Well, for sure you can have functions that just don't work well with basic numerical approaches. If it is something high frequency, for example, and you try to compute a derivative that should be at a maxima or minima, it won't work well with a standard approach, but might be better with a +/- dh. But I think that really is a more fundamental problem of scale and numerical accuracy in the simulation. I think it's reasonable (I haven't gotten deep on the math too much) that the extra error term (say h²) in a quadratic gets erased doing it this way, but in a lot of cases, this term will be much smaller than f(x) to the point that it is outside of machine precision. Obviously not always. But if it does become problem I don't think the method of taking the derivative is the issue. It would be better to scale the function appropriately if at all possible to get more accurate results.
I think your point about scale is significant. Thanks. You have a mature perspective on this, that's obvious. A lot of this kind of work boils down to assumptions about small/small: That's a tricky 0/0 issue, but with a lot of work, like being able to reliably neglect say an h^2, I think numerical experts can address the difficulties meaningfully. The 0/0 problem vis a vis logs is equivalent to the infinity - infinity problem. Both enter the picture sometimes.

<sigh> then what is the point in commenting? Numerical analysis without the analysis is just guessing.

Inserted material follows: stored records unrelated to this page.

O 2.731 1.966 1.671
O 4.312 4.037 1.851
Si 7.618 2.324 2.037
O 8.509 3.667 2.273
Si 1.551 1.134 2.388
O 8.526 1.107 2.548
O 1.711 6.442 2.537
O 4.167 9.935 2.525
O 6.258 2.57 2.92
O 0.365 2.058 2.958
Si 6.01 6.739 2.982
Si 9.202 10.882 3.008
Si 5.239 3.813 3.142
P 10.591 6.978 3.106
O 9.536 5.853 3.215
O 6.03 5.194 3.418
O 4.595 7.465 3.366
O 2.238 0.374 3.619
Si 9.243 4.283 3.567
O 10.134 8.257 3.608
O 7.946 10.059 3.576
O 10.672 3.607 3.847
P 1.191 5.9 3.771
O 7.176 7.514 3.777
Si 4.341 9.012 3.836
O 1.099 4.357 3.881
O 11.85 6.436 3.917
O 10.426 10.952 4.047
Si 0.08 3.093 4.143
O 4.31 3.54 4.439
Si 7.214 8.972 4.479
O 3.031 9.282 4.748
O 5.666 9.453 4.672
H 6.775 1.035 4.839
O 8.341 4.158 4.897
O 2.036 6.35 5.032
Si 2.235 10.671 5.052
H 8.451 1.557 5.17
O 0.695 10.367 5.398
Si 11.239 10.64 5.4
C 7.557 1.1 5.596
O 0.433 2.457 5.579
O 7.944 8.78 5.893
Si 4.527 3.846 6.009
O 2.916 0.208 6.115
H 7.855 11.349 6.105
O 10.907 0.707 6.168
O 6.048 4.295 6.285
Si 7.641 4.591 6.295
O 10.78 9.369 6.286
H 7.204 1.695 6.436
O 3.594 5.114 6.486
P 2.16 5.737 6.499
O 7.968 6.153 6.507
Si 11.738 2.006 6.611
O 4.049 2.547 6.806
O 1.058 4.867 6.874
Si 7.982 7.667 7.056
Si 3.794 1.001 7.194
O 10.706 3.106 7.182
O 5.218 0.297 7.43
O 2.318 7.031 7.353
O 8.21 3.729 7.543
Si 10.472 9.073 7.84
O 6.659 7.877 7.926
O 9.3 7.962 7.937
O 0.595 1.482 8.057
Si 9.517 3.138 8.27
O 7.612 11.031 8.515
O 3.055 0.972 8.636
O 11.741 8.47 8.627
O 10.124 10.452 8.601
O 9.281 1.694 8.945
Si 2.789 7.191 8.928
O 4.347 7.452 8.893
Si 6.066 11.181 8.926
Si 1.749 1.773 9.129
O 2.036 3.35 9.198
Si 5.744 8.164 9.189
Si 8.997 11.374 9.263
O 9.894 4.181 9.46
O 5.534 9.75 9.457
O 2.455 5.838 9.701
O 2.052 8.413 9.658
O 5.874 1.092 9.917
Si 1.674 4.543 10.208
O 0.072 4.851 10.187
Si 0.546 8.651 10.185
O 6.416 7.5 10.502
O 1.327 1.292 10.605
P 10.833 4.589 10.628
O 0.426 10.13 10.804
O 8.813 10.973 10.82
O 10.241 6.005 10.969
Si 5.557 1.548 11.437
O 4.28 2.556 11.43
O 0.134 7.611 11.369
O 9.801 8.58 11.351
Si 1.345 11.177 11.614

A cell of the film with one added CH4 (1 C, 4 H, 74 O, 4 P and 32 Si atoms), relaxed in r2SCAN+rVV10:
115
Lattice="12.1253 0.0608 -0.2685 0.059 11.2453 0.1404 -0.2671 0.1407 11.6367" pbc="T T T"
Si 11.007 7.179 0.059
O 3.104 10.441 0.105
O 10.957 3.538 0.174
Si 9.084 9.646 0.339
Si 6.487 7.971 0.362
O 5.07 8.747 0.395
O 7.139 2.072 0.537
O 5.463 0.066 0.656
Si 3.513 3.074 0.796
O 7.661 9.008 0.753
Si 4.44 10.122 0.95
O 0.97 0.126 1.345
O 6.392 6.721 1.366
O 11.081 6.751 1.623
O 9.675 10.403 1.613
O 2.787 1.953 1.698
O 4.318 4.059 1.786
Si 7.603 2.35 2.08
O 8.501 3.698 2.294
Si 1.591 1.16 2.434
O 4.092 9.986 2.506
O 1.788 6.211 2.55
O 8.49 1.165 2.699
O 6.231 2.606 2.933
Si 5.966 6.747 2.931
O 0.439 2.14 3.004
Si 5.2 3.842 3.114
P 10.63 6.949 3.094
Si 9.159 10.919 3.051
O 4.557 7.525 3.154
O 5.969 5.222 3.434
O 9.58 5.844 3.361
O 10.177 8.272 3.468
Si 9.243 4.261 3.611
O 2.219 0.421 3.706
O 7.128 7.542 3.711
O 7.939 10.081 3.659
P 1.249 5.878 3.85
Si 4.291 9.006 3.787
O 10.67 3.571 3.89
O 11.925 6.512 3.903
O 10.427 10.924 4.034
Si 0.085 3.086 4.244
O 1.101 4.375 4.19
O 4.232 3.556 4.378
Si 7.144 8.967 4.475
O 5.608 9.481 4.61
O 2.948 9.253 4.669
O 8.306 4.091 4.916
O 2.035 6.47 5.078
Si 2.187 10.629 5.068
O 0.646 10.326 5.414
Si 11.188 10.579 5.402
O 0.385 2.434 5.692
O 4.416 7.117 5.802
O 7.848 8.704 5.892
Si 4.448 3.779 5.961
O 10.805 0.645 6.162
H 10.669 5.546 6.177
P 3.181 6.44 6.167
O 5.974 4.203 6.267
Si 7.568 4.513 6.3
O 10.724 9.31 6.29
O 2.915 11.315 6.334
O 3.385 4.927 6.496
H 11.849 6.845 6.48
O 7.899 6.07 6.552
Si 11.666 1.889 6.672
O 3.946 2.465 6.703
C 11.518 5.855 6.79
H 0.208 5.078 6.931
Si 7.886 7.603 7.062
Si 3.738 0.951 7.195
O 10.683 3.005 7.294
O 5.19 0.313 7.419
O 2.405 7.036 7.378
O 8.142 3.6 7.515
H 11.216 5.873 7.835
Si 10.393 9.036 7.849
O 6.566 7.805 7.934
O 9.209 7.937 7.94
O 0.532 1.285 8.08
Si 9.433 3.071 8.313
O 7.578 11.026 8.425
O 10.072 10.429 8.598
O 3.032 1 8.655
O 11.657 8.463 8.673
Si 6.046 11.168 8.898
O 9.216 1.649 9.032
Si 2.754 7.155 8.987
Si 1.671 1.716 9.127
O 1.806 3.325 9.106
O 4.318 7.366 9.12
Si 5.715 8.144 9.224
Si 8.924 11.322 9.259
O 5.49 9.741 9.42
O 9.768 4.169 9.465
O 2.282 5.8 9.677
O 1.983 8.388 9.662
O 5.909 1.066 9.915
Si 1.557 4.482 10.2
Si 0.487 8.636 10.215
O -0.044 4.768 10.28
O 6.5 7.563 10.511
O 1.295 1.274 10.626
P 10.677 4.571 10.663
O 8.678 10.868 10.788
O 10.134 6.023 10.923
O 0.394 10.104 10.873
Si 5.587 1.516 11.438
O 4.309 2.525 11.414
O 0.082 7.572 11.381
O 9.784 8.582 11.473
O 2.151 4.065 11.625
Si 1.337 11.162 11.649

A cell of the film with one added CH4 (1 C, 4 H, 74 O, 4 P and 32 Si atoms), relaxed in r2SCAN+rVV10:
115
Lattice="12.1253 0.0608 -0.2685 0.059 11.2453 0.1404 -0.2671 0.1407 11.6367" pbc="T T T"
Si 11.01 7.238 0.012
O 5.086 8.839 0.242
Si 6.52 8.097 0.327
Si 9.142 9.711 0.261
O 3.065 10.477 0.299
O 7.24 2.014 0.513
O 5.462 0.109 0.713
Si 3.621 3.103 0.717
O 7.67 9.178 0.672
H 0.725 5.277 0.842
H 0.451 3.497 0.906
Si 4.475 10.137 0.984
O 0.887 0.333 1.292
O 6.39 6.927 1.416
C 0.606 4.404 1.472
O 2.831 2.025 1.626
O 11.07 7.03 1.624
O 9.778 10.322 1.595
O 4.411 4.063 1.75
H 11.85 4.596 1.832
H 1.515 4.338 2.05
Si 7.706 2.293 2.051
O 8.642 3.611 2.249
Si 1.654 1.238 2.403
O 4.314 9.835 2.544
O 8.588 1.102 2.66
O 1.752 6.63 2.743
O 6.327 2.586 2.895
Si 6.071 6.762 2.991
Si 9.267 10.863 3.031
O 0.607 2.209 3.143
Si 5.312 3.84 3.067
P 10.544 7.018 3.08
O 9.562 5.829 3.153
O 6.145 5.198 3.321
O 2.343 0.32 3.517
O 4.652 7.415 3.477
Si 9.329 4.258 3.553
O 10.009 8.267 3.577
O 8.016 10.087 3.676
O 7.244 7.518 3.793
O 10.786 3.665 3.922
O 11.787 6.543 3.948
Si 4.423 8.979 3.9
P 1.181 6.1 3.96
O 10.56 10.889 3.985
O 1.185 4.565 4.243
Si 0.219 3.227 4.316
O 4.347 3.633 4.355
Si 7.288 8.96 4.532
O 5.739 9.428 4.742
O 8.359 4.123 4.831
O 3.113 9.312 4.787
Si 2.333 10.72 5.022
O 1.908 6.682 5.225
O 0.798 10.446 5.421
Si 11.326 10.657 5.374
O 0.552 2.542 5.733
Si 4.527 3.989 5.923
O 3.031 0.34 6.014
O 7.991 8.732 5.954
O 10.912 0.753 6.068
O 6.045 4.48 6.185
Si 7.662 4.586 6.219
O 10.863 9.399 6.281
O 3.561 5.241 6.371
O 8.183 6.088 6.518
Si 11.749 1.993 6.642
P 2.189 5.957 6.609
O 4.086 2.695 6.755
Si 3.868 1.137 7.124
O 10.711 3.111 7.145
O 1.084 5.144 7.088
Si 8.076 7.596 7.09
O 5.306 0.469 7.374
O 8.12 3.559 7.387
O 2.534 7.218 7.452
Si 10.535 9.134 7.841
O 6.704 7.638 7.927
O 9.366 8.014 7.978
O 0.525 1.364 8.114
Si 9.472 3.178 8.17
O 7.712 11.15 8.385
O 3.084 1.045 8.539
O 11.828 8.57 8.627
O 10.196 10.533 8.575
Si 6.164 11.212 8.818
O 9.341 1.786 8.977
O 1.943 3.361 9.04
Si 8.998 0.208 9.086
Si 1.75 1.766 9.075
O 9.787 4.473 9.126
Si 2.847 7.266 9.068
O 4.424 7.392 9.171
Si 5.849 8.123 9.183
O 5.653 9.729 9.212
O 2.288 5.907 9.678
O 2.113 8.497 9.794
O 5.972 0.991 9.929
Si 1.619 4.522 10.098
O -0.007 4.705 10.202
Si 0.572 8.722 10.233
P 10.636 4.58 10.433
O 6.609 7.618 10.519
O 1.443 1.314 10.586
O 8.82 10.997 10.763
O 0.418 10.185 10.895
O 10.218 6.001 10.964
O 10.385 3.47 11.336
O 9.738 8.59 11.327
Si 5.666 1.49 11.435
O 4.429 2.537 11.37
O 0.09 7.64 11.35
O 2.353 4.118 11.468
Si 1.344 11.258 11.668

A cell of the film with one added CH4 (1 C, 4 H, 74 O, 4 P and 32 Si atoms), relaxed in r2SCAN+rVV10:
115
Lattice="12.1253 0.0608 -0.2685 0.059 11.2453 0.1404 -0.2671 0.1407 11.6367" pbc="T T T"
O 11.086 3.439 0.068
Si 10.915 7.122 0.124
O 2.985 10.391 0.236
O 5.078 8.897 0.259
Si 9.071 9.629 0.336
H 2.291 6.191 0.435
Si 6.423 8.027 0.365
O 7.092 1.991 0.537
C 3.221 6.68 0.685
O 7.624 9.037 0.727
O 5.301 0.14 0.819
Si 3.431 2.992 0.79
H 3.014 7.737 0.823
Si 4.365 10.12 1.012
O 0.778 0.085 1.299
O 6.236 6.873 1.465
O 2.688 1.825 1.617
H 3.56 6.261 1.622
O 10.879 6.749 1.707
O 9.667 10.305 1.654
O 4.204 3.919 1.863
Si 7.549 2.242 2.083
O 8.434 3.596 2.268
Si 1.47 1.084 2.374
O 4.12 9.769 2.554
O 8.456 1.069 2.697
O 1.406 6.574 2.673
O 0.364 2.1 2.946
O 6.18 2.502 2.943
Si 5.919 6.703 3.039
Si 5.161 3.744 3.143
Si 9.142 10.833 3.086
P 10.383 6.889 3.172
O 5.963 5.132 3.369
O 9.324 5.779 3.351
O 4.51 7.367 3.546
O 2.12 0.284 3.598
Si 9.136 4.173 3.597
O 9.938 8.205 3.577
O 7.902 10.032 3.722
O 10.602 3.564 3.836
O 7.094 7.471 3.825
P 0.977 5.943 3.896
Si 4.27 8.94 3.926
O 0.993 4.393 3.965
O 11.61 6.373 4.053
O 10.424 10.848 4.058
Si 0.017 3.079 4.159
O 4.255 3.504 4.462
Si 7.142 8.912 4.562
O 5.597 9.412 4.74
O 2.959 9.259 4.818
O 8.231 3.924 4.91
O 1.841 6.416 5.124
Si 2.174 10.661 5.088
O 0.652 10.382 5.526
Si 11.176 10.586 5.454
O 0.348 2.395 5.579
Si 4.45 3.854 6.025
O 7.833 8.65 5.987
O 2.916 0.252 6.072
O 10.742 0.673 6.162
O 5.98 4.27 6.321
Si 7.593 4.438 6.311
O 10.733 9.296 6.326
O 3.532 5.158 6.425
O 8.05 5.979 6.487
Si 11.655 1.922 6.605
P 2.089 5.752 6.55
O 3.933 2.596 6.864
O 1.026 4.845 6.95
Si 7.948 7.478 7.086
Si 3.75 1.026 7.2
O 10.694 3.061 7.222
O 5.205 0.382 7.421
O 2.286 7.036 7.41
O 8.137 3.52 7.534
Si 10.415 8.969 7.877
O 0.519 1.278 7.995
O 6.612 7.51 7.968
O 9.248 7.851 7.967
Si 9.484 3.056 8.289
O 7.617 11.14 8.438
O 2.994 0.904 8.629
O 10.073 10.347 8.639
O 11.672 8.353 8.678
Si 6.068 11.15 8.872
O 9.367 1.628 9.026
Si 2.735 7.093 8.999
O 4.29 7.382 9.023
Si 1.631 1.626 9.097
O 1.814 3.214 9.146
Si 5.737 8.039 9.19
O 5.614 9.648 9.242
Si 8.981 11.326 9.275
O 9.798 4.177 9.424
O 2.4 5.655 9.599
O 1.957 8.254 9.78
O 5.82 0.914 9.991
Si 1.56 4.419 10.163
O -0.02 4.84 10.213
Si 0.443 8.518 10.265
O 1.215 1.15 10.57
P 10.728 4.542 10.618
O 6.418 7.5 10.557
O 8.719 10.884 10.81
O 0.323 10.001 10.873
O 10.108 5.936 10.995
O 4.266 2.526 11.393
Si 5.504 1.471 11.475
H 3.707 6.67 11.549
O -0.007 7.508 11.459
O 9.704 8.52 11.455
O 2.074 3.999 11.628
Si 1.222 11.086 11.649

A cell of the film with one added CH4 (1 C, 4 H, 74 O, 4 P and 32 Si atoms), relaxed in r2SCAN+rVV10:
115
Lattice="12.0731 -0.0934 -0.0073 -0.094 11.4388 0.0469 -0.0072 0.0464 11.8446" pbc="T T T"
O 0.376 0.66 0.107
O 3.021 1.062 0.093
Si 4.088 5.945 0.168
O 5.565 1.657 0.291
O 1.316 3.088 0.339
O 9.925 11.024 0.348
Si 8.559 10.181 0.403
Si 7.138 1.405 0.452
O 7.593 4.829 0.454
O 7.323 11.226 0.542
Si 1.594 1.524 0.656
Si 1.439 4.628 0.74
O 4.019 9.872 0.734
O 9.981 2.74 0.784
P 6.95 6.093 0.772
O 3 5.017 0.908
O 5.421 6.01 1.12
O 8.6 9.234 1.72
O 7.636 2.163 1.808
O 7.589 6.803 2.027
O 6.046 8.843 2.036
O 1.573 1.266 2.243
Si 9.148 2.628 2.18
O 0.691 4.83 2.185
Si 4.651 9.611 2.174
O 0.723 7.398 2.365
Si 7.499 8.371 2.519
O 4.885 11.036 2.935
O 9.371 4.01 3.014
P 0.551 6.13 3.055
O 3.673 8.689 3.097
O 9.662 1.459 3.164
Si 1.113 0.355 3.469
O 1.798 10.4 3.578
O 11.533 11.302 3.577
O 11.217 5.845 3.718
O 7.698 8.535 4.116
Si 10.264 0.401 4.201
Si 10.295 4.583 4.207
O 1.617 5.857 4.189
Si 2.799 9.378 4.284
Si 5.035 11.154 4.546
O 9.142 10.648 4.568
O 1.525 1.289 4.719
O 11.32 3.463 4.792
O 4.799 1.26 4.931
O 6.527 10.763 4.977
Si 7.86 9.842 5.095
O 2.011 8.288 5.18
O 3.88 10.209 5.199
O 3.994 6.638 5.341
O 9.361 5.074 5.441
Si 2.362 6.716 5.353
O 10.607 1.094 5.631
Si 11.194 2.517 6.116
O 5.088 3.36 6.15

No, I repeat, the point in a two-sided calculation is that the ## f''(x) ## term gets erased is eliminated. Where ## f''(x) \gg f'(x) ##, which is of course true at an extremum, this leads to better accuracy. However where this is not true the two-sided calculation can be less accurate, because you are doubling the effect of ## \epsilon ##.
Perhaps I misread or misinterpreted that as saying the term is eliminated when ## f''(x) ## is zero, which over an interval is just a straight line, and isn't that interesting. So I meant to say, and didn't express it well, that I'm pretty sure if ## f''(x) ## is some constant, then the answer should be exact (within machine rounding precision).

For example, you can think of the symmetrical derivation function in terms of the mean value theorem. It is essentially computing a secant line between two points on f. MVT says there is an x' between those two points whose tangent line is parallel to the secant. It doesn't necessarily mean that x' == x, but in the case of a parabola, you can show that for any choice of h, x' will always be equal to x, or in other words, the two endpoints of the secant line will always be equidistant from the value x whose tangent line is parallel.

So when I say I didn't go into the math more deeply, I just meant that I didn't make any an attempt to prove the statement: "if ## f''(x) ## is some constant over the evaluation interval, then the answer is exact" for all functions, but I think it is probably true.